Task description —
One part of the entries below is wanted: the lines from the one containing "AgScF6, P21/c, -, HSE, -, computed" through the one containing "triclinic K3Sb4O10(BO3), No.". Write those out exactly and nothing else.

Task inputs —
Calculated properties

compound, space group, case, functional, remark, result, measured
monoclinic platinum diselenide (PtSe2), No. 14, -, r2SCAN+D4, -, computed E_g (direct) 1.43 eV, -
AgScF6, P21/c, -, HSE, -, computed E_g (direct) 2.61 eV, -
cubic Y2O3, Ia-3, -, HSE, -, computed E_g (direct) 5.68 eV, "optical gap 5.61 eV (polycrystal, Tauc analysis of the UV absorption edge)"
triclinic K3Sb4O10(BO3), No. 2, -, HSE, -, computed E_g (direct) 4.07 eV, -
tetragonal barium manganese arsenide (BaMn2As2), No. 139, -, HSE, -, computed E_g (direct) 1.33 eV, -
cubic barium bromide chloride (BaBrCl), No. 216, -, HSE, -, computed E_g (direct) 6.41 eV, -
double perovskite barium samarium tantalate, No. 87, -, HSE, 4f levels left out, computed E_g (direct) 5.14 eV, -
tetragonal Na2CaZrF8, No. 82, -, HSE, -, computed E_g (direct) 8.44 eV, -
trigonal aluminum monosulfide (AlS), No. 164, -, HSE, -, computed E_g (direct) 3.09 eV, -
Ti2SnO6, C2/c, -, HSE, -, computed E_g (direct) 4.30 eV, -
Hg2As3Br, C2/c, -, HSE, -, computed E_g (direct) 1.81 eV; theoretical density 7.44 g/cm3; E_hull (compound itself excluded from the hull) 3 meV per atom, -
monoclinic thallium molybdate (Tl2MoO4), No. 5, -, HSE, -, computed E_g (direct) 4.07 eV, -
K2BiH, Pnma, -, r²SCAN, -, computed E_g (direct) 1.07 eV, -
rhombohedral NaInBr2, No. 166, -, HSE, -, computed E_g (direct) 3.29 eV, -
orthorhombic Rb2PdSe2, No. 71, -, HSE, -, computed E_g (direct) 2.48 eV, -
trigonal Li2Si3B2O10, No. 152, -, PBE0, -, computed E_g (direct) 8.34 eV; theoretical density 2.60 g/cm3, -
rhombohedral BiInSe3, No. 166, no spin, HSE06+D3, -, computed E_g (direct) 0.86 eV; theoretical density 7.24 g/cm3, -
cubic BaPtPH, No. 198, -, HSE, -, computed E_g (direct) 1.32 eV, -
scheelite-type sodium pertechnetate, -, -, HSE, -, computed E_g (direct) 4.11 eV, -
CaB2O4, C2, -, HSE, -, computed E_g (direct) 7.19 eV, -
monoclinic antimony oxychloride (SbOCl), No. 12, -, HSE, -, computed E_g (direct) 3.36 eV, -
cubic rubidium fluoride (RbF), No. 216, -, HSE, -, computed E_g (direct) 6.91 eV, "RbF (NaCl structure, Fm-3m): band gap 10.3 eV"
hexagonal HgGa2Se2, No. 187, -, r2SCAN+rVV10, -, computed E_g (direct) 1.59 eV, -
tetragonal KAuS2, No. 127, -, HSE, -, computed E_g (direct) 2.40 eV, -
rhombohedral ordered Mg0.5Hg0.5O, No. 166, -, HSE, -, computed E_g (direct) 3.76 eV; theoretical density 7.94 g/cm3; E_hull (compound itself excluded from the hull) 16 meV per atom, -
Mg2ZnBN3, Pmmm, -, HSE, -, computed E_g (direct) 2.38 eV, -
cubic perovskite potassium calcium fluoride, -, -, HSE, -, computed E_g (direct) 8.61 eV, KCaF3 (Pnma): band gap 10.86 eV
monoclinic Cu2SiSe3, No. 9, -, HSE, -, computed E_g (direct) 1.40 eV, -
RbY2CuSe4, Cmcm, -, HSE, -, computed E_g (direct) 1.93 eV, -
monoclinic CsHf(OH)5, No. 8, -, HSE, -, computed E_g (direct) 6.44 eV; computed band gap with SOC 6.41 eV, -
monoclinic Na3LuSi2O6(OH)2, No. 15, -, r²SCAN, -, computed E_g (direct) 4.70 eV, -
rhombohedral CsBaF3, No. 161, -, HSE, -, computed E_g (direct) 7.64 eV, -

Answer to this exercise —
AgScF6, P21/c, -, HSE, -, computed E_g (direct) 2.61 eV, -
cubic Y2O3, Ia-3, -, HSE, -, computed E_g (direct) 5.68 eV, "optical gap 5.61 eV (polycrystal, Tauc analysis of the UV absorption edge)"
triclinic K3Sb4O10(BO3), No. 2, -, HSE, -, computed E_g (direct) 4.07 eV, -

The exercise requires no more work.